For our gaming assignment, our group was given the game, “Bomberman”. The issue that we chose covered the topic of power and democracy, and focuses on the scenario that the government has passed a law that makes protest illegal. We thought this could flow naturally within the game, given the fact that bombs can easily represent violence and police/rebellion conflict within a city environment. We wanted to illustrate the importance of freedom of protest and speech, and justice for the oppressed.
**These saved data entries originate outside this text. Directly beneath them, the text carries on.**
First-principles data

a-HfO2 with a surface OH coverage of 6.7 per nm², HfCl4 adsorbed on a full inhibitor layer of butylphosphonic acid (bound by BuPO3H2 + OH* → PC4H10O3* + H2O; 3.3 per nm²), less one molecule per cell,, 1.19 nm² surface unit cell / r2SCAN+rVV10 (remark: not checked against measurements; includes a rearrangement of the surface; one patch of a glass that a learned potential made) / molecular adsorption energy (negative if bound): -1.84 eV
Ni segregated to the coincidence interface between Mo(001) and TiN(001), 1 solute per 0.79 nm², 8:9 surface unit cell match, twist angle 45°, TiN strain -0.7% and -0.7% / r2SCAN (remark: this method missed its lab check; an idealized interface, with no sites tried inside the TiN) / Rice-Wang change in the work of separation per solute atom (negative if embrittling) (solute on the TiN fracture surface): 3.98 eV / change in the work of separation per area (solute on the TiN fracture surface): 0.80 J/m²
substitutional Hf at a lattice site 3.9 Å below the stepped Ru(10-15) surface / rev-vdW-DF2 (remark: this method missed its lab check on pure metals) / substitution energy (Hf taken from solid Hf, Ru returned to solid Ru): -0.90 eV
single interstitial Sn atom in a-Al2O3, defect charge +1, E_F at mid-gap, mean over cells (lowest-energy site in each) / DD-PBE0 on r2SCAN geometries (remark: not checked against measurements; a learned potential made the glass) / solution energy (against a free Sn atom): -0.94 eV
gas-phase electron-impact dissociative ionization SrO + e⁻ → O⁺ + Sr + 2e⁻ / B2GP-PLYP-D3(BJ)//ωB97X-D3(BJ) (remark: not checked against measurements) / thermochemical threshold energy at 0 K: 17.87 eV
hydrogenated amorphous carbon (a-C:H) with 36% H (modelled as C96H54), one N2 molecule, at one cell's lowest site, centred 2.86 Å from the nearest atom of the undisturbed glass, closest contact N to H 2.62 Å / r2SCAN+rVV10 (remark: not checked against measurements; the glass is a bond-switching model; for the intact gas, which may also react with the glass) / solution energy (from the free gas, negative if bound): -0.35 eV / zero-point correction to the solution energy: 0.02 eV
charge-compensated La/Si co-doped polar orthorhombic ZrO2 (Pca2_1) with La on 6.25% and Si on 3.12% of cation sites and vacancies on 1.56% of O sites, unstressed, one Zr29La2SiO63 SQS, uniform polarization inversion, SA-type oxygen displacement across the cation planes, Pbcm structure on the path / r2SCAN+rVV10 (remark: this method missed its lab check; real films switch at far lower fields) / intrinsic coercive field from the path's steepest slope (forward): 17.8 MV/cm / intrinsic coercive field from the path's steepest slope (backward): 19.9 MV/cm
bare, distorted (100) surface of cubic TaN, surface Ta atom (bonded to H and 5 N, and to B of the adsorbate; 0.6 Å below the adsorbate-free surface's top heavy atom; one of 2 alike) beside reacted B2H6 (rearranged), coverage 0.65 × 10¹⁴ cm⁻² / PBEsol ΔSCF on r2SCAN+rVV10 geometries (remark: its lab check passed, but had no case like this; the thin slab distorts; the surface is metastable, as it has a lower form; the slab is probably too thin, so it may be 0.4 eV off; its calibration, in a metal, may not carry over; other products may be lower) / core-level Ta 4f7/2 binding energy (from the Fermi level, calibrated to one measured line): 23.60 eV
rhombohedral AlLaO3, fluorine interstitial migration, path: the lowest for long-range travel, charge -1 / PBEsol (remark: not checked against measurements) / migration barrier: 0.69 eV
gas-phase ligand-exchange reaction GeH4 + AlCl3 → GeH3Cl + AlHCl2 / ωB97M-V//ωB97X-D3(BJ) (remark: not checked against measurements) / activation enthalpy at 298 K (from separated reactants, singlet path): 79.2 kJ/mol
a-InGaZnO (In:Ga:Zn = 1:3:2), H atom (neighbours Ga at 1.56 Å (which has 3 O), Zn at 1.91 Å (3 O); nearest O at 2.53 and 2.68 Å) at an O vacancy holding one H (charge +1; as H on metal; the missing O was bonded to 1 In, 1 Ga and 2 Zn; nearest metals Ga at 1.7 Å, Zn at 2.1 Å, Zn at 2.3 Å, In at 2.8 Å and Ga at 3.5 Å) / LAK on r2SCAN geometries (remark: such values missed their lab check, which had only other elements; a learned potential made the glass) / quadrupole coupling C_Q of ²H: 0.090 MHz / field-gradient asymmetry η: 0.12
wurtzite Al0.67Sc0.33N with La on 8.33% of the cation sites, (0001) film at -2% biaxial strain, one quasi-random Al28Sc16La4N48 cell / PBEsol (remark: not checked against measurements) / lattice constant a: 3.267 Å / lattice constant c: 5.194 Å
Be-doped rock-salt MgO (2 Be replacing Mg in 16 formula units), one quasi-random cell, (111) film clamped to the lattice of NbN, space group P1, pseudocubic axes a ≤ b ≤ c, single domain at 0 K and fixed strain / r2SCAN+rVV10 with PBEsol's Born charges and ε∞ (remark: this method missed its lab check; r2SCAN+rVV10 misses the rise in permittivity seen in real (Be,Mg)O films) / mean static permittivity: 12.7 / static permittivity normal to the film: 12.2 / static permittivity along a: 12.1 / static permittivity along b: 12.2 / static permittivity along c: 13.8
hydrolytic Si–O scission aided by NH3(aq) in the Si(CH3)(OH)2-OSiH3 cluster representing a low-k SiCOH dielectric, 3 additional explicit H₂O, etchant at 1 mol L⁻¹, associative reaction path / ωB97M-V/C-PCM//B3LYP-D4 (remark: this method missed its lab check; the change with temperature is unreliable) / log10 of the Eyring rate per bond in s⁻¹ (80 °C, 1 mol/L of etchant): 0.4
gas-phase electron-impact dissociative ionization InFCl + e⁻ → F⁺ + InCl + 2e⁻ / CCSD(T)//ωB97X-D3(BJ) (remark: not checked against measurements) / thermochemical threshold energy at 0 K: 19.98 eV
[Cr(OH)2(H2O)3] in aqueous solution, square pyramidal, quintet / ωB97M-V/SMD//B3LYP-D4 with no outer waters / intrinsic atomic orbital charge on Cr: 1.20 e / mean intrinsic atomic orbital charge per hydroxide ligand: -0.75 e / mean intrinsic atomic orbital charge per water ligand: 0.10 e / intrinsic atomic orbital charge on the most positive H: 0.432 e / spin population on Cr: 3.88
the reaction SiH2F2* → SiHF2* + H* on Co/Si-terminated CoSi(100) / harmonic transition-state theory on optB88-vdW//rev-vdW-DF2 (remark: the same calculation in rev-vdW-DF2 missed its lab check on barriers; it probably has a faster way to split) / log10 of the forward rate constant in s⁻¹ (200 °C): 10.1 / log10 of the forward rate constant in s⁻¹ (300 °C): 10.6 / log10 of the forward rate constant in s⁻¹ (400 °C): 10.9 / log10 of the backward rate constant in s⁻¹ (300 °C, per site at unit coverages): 10.3 / log10 of the reaction probability per collision from the gas (300 °C): 0.0
third transition state in the aqueous cleavage of the Si-N bond of SiF-NH at a corner of the cage Si4(NH)6, whose other corners bear H (a cluster model of silicon nitride) by water (helped by H3PO4), 3 further explicit waters, etchant at 1 mol/L, associative path; at this point: H transfer / B3LYP-D4/C-PCM / Si-N distance (bond to the leaving group): 1.798 Å / magnitude of the imaginary frequency: 770 cm-1
H2S adsorbed on fluorinated α-Al2O3(0001) with 5.1 terminal F and 5.1 bridging F per nm², non-dissociative adsorption, θ = 0.73 nm⁻² / RPBE-D3//r2SCAN+rVV10 (remark: not checked against measurements) / adsorption energy (negative if bound): -0.53 eV
CH3CH* fragmentation step giving CH3* + CH* on an Rh(111) slab / rev-vdW-DF2 (remark: this method missed its lab check) / activation barrier from the adsorbed reactant: 0.90 eV
amorphous InGaZnO4 of low density (5.53 g/cm³), O atom (bonded to 1 In, 2 Ga and 1 Zn; 3.73 Å from the defect) at interstitial H (charge -1; as a hydroxyl; nearest metals Zn at 2.4 Å, Zn at 2.5 Å, Zn at 2.6 Å, In at 3.3 Å and Ga at 3.4 Å) / LAK on r2SCAN geometries (remark: such values missed their lab check; a learned potential made the glass; it may ionize in a larger cell; metals trap two of the electrons, and in HSE06 such forms are almost never as stable as charge +1; includes a lasting rearrangement of the glass) / quadrupole coupling C_Q of ¹⁷O: 2.48 MHz
RhAl intermetallic (Pm-3m), boron interstitial migration, B2H6 and H2 partial pressures of 1 bar each, dilute-solution approximation, compound formation neglected / PBEsol + harmonic transition-state theory on rescaled r2SCAN geometries and vibrations (remark: not checked against measurements) / log10 of the permeability in atoms/(m s) (100 °C): -30.6 / log10 of the permeability in atoms/(m s) (400 °C): -4.6 / log10 of the permeability in atoms/(m s) (800 °C): 7.5
gaseous MoCpBr2⁺, triplet, cation of: dibromo(cyclopentadienyl)molybdenum / ωB97X-D3(BJ) / Hirshfeld charge on the Mo atom: 0.64 e / Hirshfeld charge on the cyclopentadienyl ligand: 0.43 e / Hirshfeld charge on each Br atom: -0.03 e / Hirshfeld spin population on the Mo atom: 1.70 / Hirshfeld spin population on the cyclopentadienyl ligand: 0.09 / Hirshfeld spin population on each Br atom: 0.10
NiSi (Pnma), free-standing 0.77 nm thick (100) film, 12 atomic layers, both faces Si-terminated and cut 0.87 Å above the next Ni layer, with 5.4 O atoms/nm² adsorbed in an ordered layer on the top face / RPBE on rescaled r2SCAN geometries / density of states at the Fermi level (per atom of the conductor): 0.405 states/(eV atom)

The player controls the “monsters” who represent the protestors within a totalitarian regime. The “Bomberman” then becomes a representation of the police who are trying to bomb the protestors into submission. The goal of the game as a protestor is to attempt to make the police bomb their own institutions, comprising of a bank (moneybag icon), a police station (police car), and a courthouse (door icon). Destroying these icons represents protestors changing systems of government by destroying the current hegemonic structure.
Level one starts out with one of each of these institutions (total of three). The police follow the player around in a constant attempt to bomb them and end their rebellion, so the player must evade the police while also tricking them into placing a bomb near enough to one of their institutions that it will be destroyed. The player moves onto the next level when she or he is successful in destroying all institutions. Each level rises in difficulty with an exponential increase both in institutions and police the further the player gets into the game. The player will lose the game if she or he fails to evade a bomb and gets blown up.
Our group decided to make the game infinite, with each level adding in difficulty until the player gets tired or loses. We did this because we wanted to address the difficulty in changing societal institutions and systems of government; the harder one fights, the more one realizes how hopeless that fight feels against the power of a hegemonic society. Our goal was to create that sense of frustration by making it so the player could never truly “win”.
This game could be both single player and multiplayer. Multiplayer mode has the same rules, and would only add more “protestors” working together to help the cause of overthrowing corrupt systems of power.